Long‐term seismicity in a certain region can be estimated from the number of felt earthquakes obtained from seismic intensity measurements or historical documents. To obtain a homogeneous estimate, continuous records with a uniform detection threshold are required. Seismic intensity data in Tokyo, which are measured by professional observers and archived by the Japan Meteorological Agency (JMA) since 1885, indicate that the mean annual number of felt earthquakes with intensities 1 and 2 on the JMA scale is 45 and 14, respectively. The database of felt earthquakes can be extended back to more than 200 yr using historical daily records.

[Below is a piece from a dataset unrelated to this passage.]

Output of a DFT surrogate for possibly hypothetical materials

According to ML-DFT (r2SCAN), amorphous Hf92N8 oxynitride with 7% N (remark: a learned potential made the glass) has a static dielectric constant of 20.
At the ML-DFT (r2SCAN) level, amorphous Sb12Ge12S76 (remark: a learned potential made the glass) shows a static dielectric constant of 8.
At the ML-DFT (r2SCAN) level, B29C54N17 glass (density 3.254 g/cm³) (remark: a learned potential made the glass) shows a static dielectric constant of 11.
According to ML-DFT (r2SCAN), In0.63Ga0.2Hf0.17O1.585 glass (remark: a learned potential made the glass) has a static dielectric constant of 16.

During the Edo period from 1603 to 1867, numerous historical documents in Edo (former Tokyo) recorded information about damaging earthquakes, such as the 1703 Kanto earthquake and the 1855 Edo earthquake. Several feudal clans documented daily weather and felt earthquakes in Edo. Among them, daily records documented by the Tsugaru and Sakakibara clans cover a period of 200  yr. Although these records do not cover the entire period and weather reports for several years are missing, the Tsugaru and Sakakibara clans documented 1600 and 700 earthquakes, respectively. Using these data, we determined that a total of 2000 felt earthquakes occurred between 1668 and 1867, thereby yielding a mean rate of 10 earthquakes per year. When we exclude the missing period of daily records, the average rate increased to 11 per year, which is similar to the annual number of earthquakes with seismic intensities 2 in the modern JMA record. These data of felt earthquakes in Tokyo are considered to be more homogeneous than the previous estimates, although the total number is smaller, and can be used to study the long‐term seismicity rate change.